My first ticket was in the morning aboard the yacht the Marco Polo Jewel. 
Climb aboard the Marco Polo Jewel, a glorious 120-foot yacht boasting two sprawling outdoor decks, for a scenic river cruise up the Hudson. The Jewel will sail north up the Hudson to the George Washington Bridge then return to West Harlem Piers.
We set off from the West Harlem Piers around 10:30 am 

From the yacht i could see the 125th Street part of the Cherry Walk, I've walked along these 25 blocks of continuous walking path along the Hudson River Greenway in the spring. The path is planted with cherry trees, a gift of Japan to the people of New York City. I could also see the bell tower of the Riverside Church, as well as the top of the General Grant National Memorial. When you walk around Morningside Heights, you'll see these beautiful structures up close.
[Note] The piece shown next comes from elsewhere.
First-principles data

Crystal; System; Functional; Remark; Initial-state Zn 1s binding-energy shift (relative to its element's mean in the defect-free film) [eV]; Initial-state Zn 1s binding-energy shift (relative to the same atom without the defect) [eV]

We also passed by Riverbank State Park, a 28-acre park built on the top of a sewage treatment facility on the Hudson River
Riverbank is the only park of its kind in the Western Hemisphere. Inspired by urban rooftop designs in Japan, this 28-acre multi-level landscaped recreational facility is a state-of-the-art park facility. Rising 69 feet above the Hudson River, Riverbank offers a wide variety of recreational, athletic and arts experiences for all ages, interests and abilities.

Pretty soon, the Little Red Lighthouse came into view. There it is, a beauty in red under the George Washington Bridge.
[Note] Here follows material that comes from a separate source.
First-principles data

Compound; Symmetry; Case; Functional; Remark; Result
Ba5In; P4/mmm, No. 123; -1.2% biaxial strain in the (100) plane; HSE12; without LO-TO splitting; highest zone-center phonon frequency 82 cm-1
CNTiW; R3m, No. 160; at 7.5 GPa; GGA-PBEsol; -; lowest optical phonon at the zone centre (negative if imaginary) 182.2 cm⁻¹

The yacht didn't stay long, it already started to turn before we came near the George Washington Bridge. Still, being in the middle of the Hudson River gave us a great view of the bridge.

The hour passed quickly, pretty soon we were docking back at the West Harlem Piers. I declined the offer of food and drinks as I wanted to be early at Governors Island where my afternoon trip will depart from. 

On my way to the Battery Maritime Building which houses the ferry to Governors Island, I passed by Water Street and saw that part of the street has been cordoned off, the area displaying a large sand castle.

It even comes with a warning sign.

Then I'm at the ferry on my way to Governors Island.The Soissons landing now sports the island's name in big letters.

Much of the island's south end is currently undergoing construction. There is a sort of viewing deck at the Liggett Arch where you could monitor the project.

There were also some exhibits on the island in relation to the City of Water day festivities.

Then it was time to board the NY Waterway Ferry for the Harborside Memorial Tour. It was a hot summer day, I could see the haze looking out at lower Manhattan and Governors Island.

We passed along Buttermilk Channel, our tour guide pointed out the Snapple factory.

One of the memorials our tour guide mentioned was the Tear Drop Memorial in Bayonne, New Jersey. It is an official gift of the Russian government as a memorial to the victims of the September 11 attacks and the 1993 World Trade Center bombing. We were too far to take a closer look but this was what it looks like from where we were at the New York harbor. The wiki link above has a great pic of the memorial.

After the Tear Drop Memorial, Lady Liberty came in sight. She reopened just last 4th of July after hurricane Sandy damaged most of its brick walkways. There she is, always holding that beacon of hope for all the world to see.

After our boat left the Statue of Liberty area, I looked back and saw the sun's rays shining down on the statue. It looked like the heavens were pouring out their blessings on her and the tired, the poor and the huddled masses.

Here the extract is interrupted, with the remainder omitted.